According to Professor Yoon Chung Han, curator for the exhibition, the students were asked to think of borders not only as boundaries between countries, but as the divide between cultures, languages, beliefs, and people. Around the room, posters with images and messages about the struggle and trauma of refugees adorn the walls. Paper structures depicting their hardships fill the table in the center of the room. On the TV screen, words continuously fade in and out: Don’t reject, help project migrants and refugees. Color outside the lines, live without the borders. Refugees are our neighbors, classmates, coworkers, friends & family, together we are one.
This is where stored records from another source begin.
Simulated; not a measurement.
{"material": "amorphous Ge₀.₆Mg₀.₄O₁.₃₇N₀.₁₅ on SiGe₃", "family": "amorphous insulators on silicon, germanium and other cubic channels", "design": {"channel": "SiGe3", "host": "Ge", "guest": "Mg", "share": 0.4, "nitrogen": 0.1}, "what": "one periodic stack of amorphous Ge₀.₆Mg₀.₄O₁.₃₇N₀.₁₅ and SiGe₃(001), with two interfaces", "formula": "Mg23Ge98N10O92Si24", "method": "A stack is periodic, with two abrupt interfaces on SiGe₃(001), and has no native oxide, interlayer, hydrogen or fixed charge. The insulator has just enough extra anions to take the electrons of the faces' cut bonds. The channel is an unstrained, ordered cell of eight atoms, and not a random alloy. The insulator was melted and quenched between the faces by the learned potential PET-MAD, with every mass set to 25 u, under restraints that keep the channel whole, its back bonds free of anions, the anions apart and the film unpolarised. Then r²SCAN relaxed it for up to about eight steps at one k-point, with the channel's inner planes held, and lined up the two sides by the potentials at their atoms. The insulator's edges are medians over 6 cells of the glass alone, which PET-MAD quenched and r²SCAN relaxed. They are from PBE0 with 1/ε∞ of exact exchange, in one snapshot of PET-MAD's zero-point and 300 K vibrations. The channel's edges are HSE06's at r²SCAN's lattice, with the valence edge raised as spin–orbit coupling raises r²SCAN's. The code is our DFT code, but for the channel's lattice and spin–orbit shift and the glass's ε∞, which are VASP's.", "check_against_measurements": {"summary": "This method failed its check, against internal photoemission from one group on 12 channels and photoemission from seven groups on silicon. Between channels, a change in the insulator's conduction edge over the channel's valence edge was 0.68 eV off (root mean square), where 0.5 was allowed and predicting no change gives 0.70. A change of insulator was 0.69 eV off for electrons, against 0.64, and 0.87 for holes, against 0.92. Without silica, both were about twice as far off as predicting no change. Against internal photoemission, the conduction edges of insulators other than silica lay 0.5 eV too low on silicon, on average, and 0.5 eV too high on germanium. Barriers for holes were 0.7 eV too high on average, and Al₂O₃'s and HfO₂'s on silicon 0.9 to 2.3 eV too high. Nine of the alloy channels weren't compared, SiGe among them. The channel's gap, which the barrier for electrons subtracts, is unchecked, as are the density, the permittivity and the bonds.", "properties": {}}, "caveats": ["The potential feels no long-range field, and it sets where the ions near the interface end up, and so the interface's dipole. Melting eight pairs again in r²SCAN moved their mean barriers by up to 0.7 eV, and the standard errors leave that out.", "A stack has a gap if r²SCAN gives it over 0.3 eV at its one k-point. The others are averaged in, and the mean is unsound if they are the majority.", "By our own rule, a cell is partly crystallised 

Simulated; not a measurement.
{"subject": "Segregation of As in place of Si to the coincidence interface of tetragonal MoSi2(110) with Si-terminated 3C-SiC(111)", "series": ["Guests in place of Si at the coincidence interface of tetragonal MoSi2(110) with Si-terminated 3C-SiC(111), in which the guest changes", "As in place of Si at the interfaces of MoSi2 (C11b), in which the other material or the faces that meet changes"], "method": "Plane-wave PAW r²SCAN, at a cutoff of 450 eV, with no spin–orbit coupling, zero-point energy or entropy. The periodic cell has 144 sites and one guest for every 0.71 nm² of the interface, 9.0 Å from its images. Its size is fixed, and its second interface, whose atoms are held, is 13.5 Å away across the MoSi2. The learned potential PET-MAD proposed forms at the interface from 73 starts. r²SCAN relaxed 8 of those forms, mostly the likeliest to be lowest. The perfect crystal, in a cell of 81 sites, was searched likewise. Throughout, the perfect crystal included, the guest replaces one Si atom. It may prefer another sort of site, which isn't compared here. A guest beside a vacancy wasn't tried, and a large one may lie lower there. Nor was it tried on the sites of the SiC or inside that, where it may lie lower. Relaxations ran to 0.015 eV/Å, looser than the program's default, on 6 k-points with a Gaussian smearing of 0.25 eV. Each energy is a single point on 35 k-points, at a smearing of 0.15 eV, with a search for lower electronic states, extrapolated to no smearing. In those the program solves a few k-points and interpolates to the rest, which isn't its default, and the search's trials take a coarser mesh. The other cells' meshes are about as dense. The other methods are such single points on r²SCAN's lowest structures, scaled to their own volume of MoSi2: PBEsol (390 eV, lengths × 0.9978) and RPBE (390 eV, lengths × 1.0101). Neighbours are an element's atoms up to 1.25 times as far as its nearest. A segregation energy is a form's energy less that of the guest's lowest form in the perfect crystal, so a negative one means that the interface binds it. Whether the guest would dissolve or precipitate isn't tested.", "known_errors": "In our tests on 6 cases at interfaces, twice the area moved the lowest segregation energy by 0.04 eV on average (8% of the mean size, and at most 0.11 eV), and the change in the work of separation by 0.07 eV on average (8% of the mean size, and at most 0.18 eV). Harder searches on other potentials found a form over 0.05 eV lower, in the bulk or at the interface, in none of 20 random cases, and on the faces in 4 of 20. None of those tests had a compound wire or SiO2.", "lab_check": "Too few measurements could be compared to pass or fail our segregation energies at interfaces. Against the only one, a loosely measured enthalpy at Al's interface with Al₂O₃, r²SCAN bound the guest too weakly, by 57% of the measured size.", "clean_interface": {"method": "r²SCAN", "surface_cells_of_wire_and_partner": [4, 9], "angle_between_their_shortest_lattice_vectors_deg": 0.1, "wire_strain_percent": 0, "partner_principal_strains_percent": [-2.0, -2.3], "wire_thickness_A": 13.5, "partner_thickness_A": 10.5, "wire_atoms_in_a_full_layer": 12, "wire_atoms_added_at_the_interface": 0, "wires_outer_layers": [{"atoms": 12, "spacing_from_the_partners_first_layer_A": 2.42}], "pairs_across_the_interface": {"Mo-C": {"shortest_A": 3.04}, "Mo-Si": {"shortest_A": 2.52, "within_3.18_A": {"pairs_per_nm2": 9.9, "mean_A": 2.78}}, "Si-C": {"shortest_A": 3.09}, "Si-Si": {"shortest_A": 2.34, "within_2.66_A": {"pairs_per_nm2": 2.8, "mean_A": 2.4}}}, "work_of_separation_J_m2": 3.28, "work_of_parting_one_layer_within_the_wire_J_m2": 4.05, "found_by": "learned potentials' searches over translations and the number of the wire's formula units, with the lowest forms relaxed in r²SCAN. The orientation and termination were chosen, and the interface was kept sharp."}, "in_the_perfect_crystal": [{"form": "in place of Si", "r²SCAN": {"site_without_the_guest": {"neighbours": "9 Si at a mean 2.88 Å and 5 Mo at a mean 2.60 Å", "Voronoi_volume_A3": 13.4}, "guest_to_neighbours_A": {"Mo": [2.6, 2.6, 2.6, 2.6, 2.63], "Si": [2.64, 2.69, 2.69, 2.69, 2.69, 3.22, 3.22, 3.22, 3.22]}, "guest_Voronoi_volume_A3": 13.8, "largest_move_of_the_host_A": 0.06, "guest_Bader_charge_e": -0.54}}], "at_the_interface": [{"form": "in place of Si, 1.0 Å from the plane", "such_places_per_nm2": 1.41, "r²SCAN": {"site_without_the_guest": {"neighbours": "5 Si at a mean 2.60 Å and 4 Mo at a mean 2.66 Å", "Voronoi_volume_A3": 14.3}, "guest_to_neighbours_A": {"Si": [2.34, 2.69, 2.72, 2.73, 2.84], "Mo": [2.61, 2.61, 2.64, 2.83]}, "guest_Voronoi_volume_A3": 15.0, "largest_move_of_the_host_A": 0.15, "guest_Bader_charge_e": 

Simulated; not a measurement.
{"formula": "C18H14O", "space_group": "P-1", "property": "effective masses", "method": {"name": "r²SCAN+rVV10 without spin–orbit coupling or phonons, as the bare bands' conductivity masses, averaged over each edge's carriers at 300 K", "program": "The DFT code and BoltzTraP2 26.3.1"}, "notes": ["A carrier's mass is the harmonic mean over directions.", "The distance to the next band is the least at one k-point, among the states within 0.1 eV of the edge.", "A density-of-states mass gives the effective density of states at 300 K, and can lie under the conductivity mass where a band isn't parabolic.", "Coordinates of k are in the reciprocal axes of the conventional cell."], "caution": "Some of these results are doubtful; see the notes after them.", "values": {"electron_mass_mₑ": 10, "electron_masses_by_direction_mₑ": {"at 8° from the normal to the ac plane": 7.1, "at 11° from c": 10, "at 11° from the normal to the bc plane": 17}, "electron_density_of_states_mass_mₑ": 11, "effective_density_of_conduction_states_at_300_K_per_cm3": 9e+20, "conduction_bottom_at": "near k = (0.46, 0.41, 0.14)", "distance_to_the_next_conduction_band_eV": 0.0, "hole_mass_mₑ": 7.6, "hole_masses_by_direction_mₑ": {"at 8° from [101]": 4.5, "at 13° from [10−1]": 7.6, "at 8° from the normal to the ac plane": 25}, "hole_density_of_states_mass_mₑ": 6.6, "effective_density_of_valence_states_at_300_K_per_cm3": 4.3e+20, "valence_top_at": "zone-boundary point k = (0.5, 0, 0.5)", "distance_to_the_next_valence_band_eV": 0.11}, "structure": {"cell": {"a": 8.592, "b": 9.142, "c": 9, "alpha": 66.95, "beta": 72.8, "gamma": 75.32}, "sites": [["C", "2i", 0.0045, 0.3052, 0.3859], ["C", "2i", 0.1502, 0.6592, 0.4952], ["C", "2i", 0.2026, 0.798, 0.348], ["C", "2i", 0.2078, 0.6878, 0.0819], ["C", "2i", 0.2065, 0.6453, 0.9527], ["C", "2i", 0.2098, 0.086, 0.7778], ["C", "2i", 0.2146, 0.1268, 0.9071], ["C", "2i", 0.2431, 0.5138, 0.517], ["C", "2i", 0.3513, 0.7328, 0.0896], ["C", "2i", 0.3482, 0.6457, 0.8226], ["C", "2i", 0.357, 0.7771, 0.2202], ["C", "2i", 0.348, 0.0941, 0.6431], ["C", "2i", 0.3574, 0.1764, 0.9099], ["C", "2i", 0.3647, 0.2174, 0.0413], ["C", "2i", 0.4876, 0.6902, 0.8245], ["C", "2i", 0.4945, 0.7353, 0.9563], ["C", "2i", 0.4883, 0.1398, 0.6417], ["C", "2i", 0.5009, 0.8194, 0.225], ["H", "2i", 0.0038, 0.7915, 0.6528], ["H", "2i", 0.0305, 0.4122, 0.278], ["H", "2i", 0.1092, 0.2609, 0.446], ["H", "2i", 0.0982, 0.688, 0.1801], ["H", "2i", 0.096, 0.6111, 0.949], ["H", "2i", 0.1012, 0.047, 0.7769], ["H", "2i", 0.1104, 0.1196, 1.012], ["H", "2i", 0.21, 0.4101, 0.625], ["H", "2i", 0.2589, 0.2099, 0.1446], ["H", "2i", 0.3554, 0.4957, 0.427], ["H", "2i", 0.3451, 0.6092, 0.7226], ["H", "2i", 0.3419, 0.0636, 0.5403], ["H", "2i", 0.4071, 0.854, 0.4626], ["H", "2i", 0.4031, 0.3089, 0.2746], ["O", "2i", 0.1221, 0.9326, 0.3296]], "relaxed_in": "r²SCAN+rVV10", "starting_structure": "a measured one from the Crystallography Open Database"}, "ground_state": {"method": "r²SCAN+rVV10", "program": "dft", "energy_above_hull_meV_per_atom": 183, "magnetic_order": "none"}, "notes_on_the_results": {"notes": ["HSE06 puts the conduction bottom at zone-boundary point k = (0.5, 0.5, 0), so the electrons' masses may differ from these.", "The remaining notes are on the crystal's structure and ground state.", "In our tests on crystals of molecules, so narrow a gap in r²SCAN+rVV10 was typically 25 to 40% narrower than HSE06's, which may itself be too narrow."], "on_the_method": {"known_error": "We have no test on crystals of molecules or on bands as narrow as its electrons' and holes', whose masses depend strongly on the functional, and whose real carriers often hop as small polarons."}}, "run_times": {"this_property": ["r²SCAN+rVV10 single point with band energies, 5 runs (66 atoms, 3×3×3 k-mesh): from 5 s (bands at 1 k-point) to 94 s (bands at 320 k-points) on 16 vCPUs, summing to 4.0 min.", "BoltzTraP2, band interpolation and Boltzmann transport (66 atoms, 6 bands, 298 irreducible k-points): 2 s on 4 vCPUs (AMD EPYC).", "Together these used 65 vCPU-minutes."]}}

To see the Beyond Borders video and the students’ artwork, go to: 
www.ideec.design/special-exhibition-beyond-borders

Falling Words: Teaching SJSU Students the Art of Rakugo

October 24 at 5:00 PM at the Student Union Ballroom B

Inside one of the ballrooms of SJSU Student Union, the audience burst out laughing as the man sitting on stage demonstrate how to make a folded fan looks like chopsticks. He holds the fan as he would chopsticks and makes the motion and noise of a man eating noodles. This description does not do his art justice, however.

The man on stage is Shinoharu Tatekawa. He is giving a lecture on rakugo, the Japanese art of telling stories while sitting in a formal position and using only a fan and a small cloth. This rakugoka, professional rakugo performer, was invited by the Department of World Languages and Literature to “give students an experience beyond textbooks,” according to Professor Midori Ishida, the event organizer. This lecture on rakugo, like other the Borderlands event, answers the question, “What is it to cross borders?”

Shinoharu is one of the few practitioners who performs in Japanese and English. His lecture transfers the listener not only across languages but also time. With 300 years of history, those who perform rakugo must follow strict protocol while performing both stories from ancient time, passed down through generations of rakugoka, and newer stories. These English performances of Japanese stories allow the audience to appreciate a different culture through laughter and empathy. Though Shinoharu can only give the audience in the SJSU ballroom a truncated version of a rakugo performance in his lecture, the audience’s laughter shows that they understand the spirit of the art.

Professor Midori Ishida hopes that “Mr. Tatekawa’s talk will make the audience realize that we live in a world where there are millions of different cultural backgrounds, but we still have some qualities to share, and that’s why we can laugh together and cry over the same story.”

Upcoming Events in 2019

A Bilingual Conversation with Balam Rodrigo 

November 14 in the Hammer Theatre at 3:00 PM

A poet who literally and figuratively crosses borders, Balam Rodrigo comes to SJSU from Mexico to lead a poetry workshop and a public conversation at the Hammer Theatre. This event is free. For information on the workshop, contact the Chicanx/Latinx Student Success Center. For information on the conversation, visit the Hammer Theatre website.

[Dreamer] Project: An Undocuplay

November 15, 16, 21-23 at 7:30 PM and November 24 at 1:00 at the Hammer Theatre

This play is a verbatim theatre piece created from interviews with SJSU undocumented students. [Dreamer] Project shows students not just as “undocumented” but as human beings navigating an extraordinary time in our history. This is the story of our students. Tickets can be booked on the Hammer Theatre website.

Bang-Bang You’re Dead: A STEP Production

December 4-6 at 11:00 AM and December 7 at 2:00 PM and 7:30 PM in the Hammer Theatre

Bang Bang You’re Dead, a play by the Department of Film and Theatre’s School Touring Ensemble Program (STEP), challenges the safety of schools as a recourse for dealing with a broken, violent, and unfair world–fixable only by today’s generation. All showings of this play are free.

The College of Humanities and the Arts is proud to present these Borderlands events, which showcases the diversity and talent of SJSU students. We hope to continue fostering our students for a brighter future with the help of our faculty and alumni.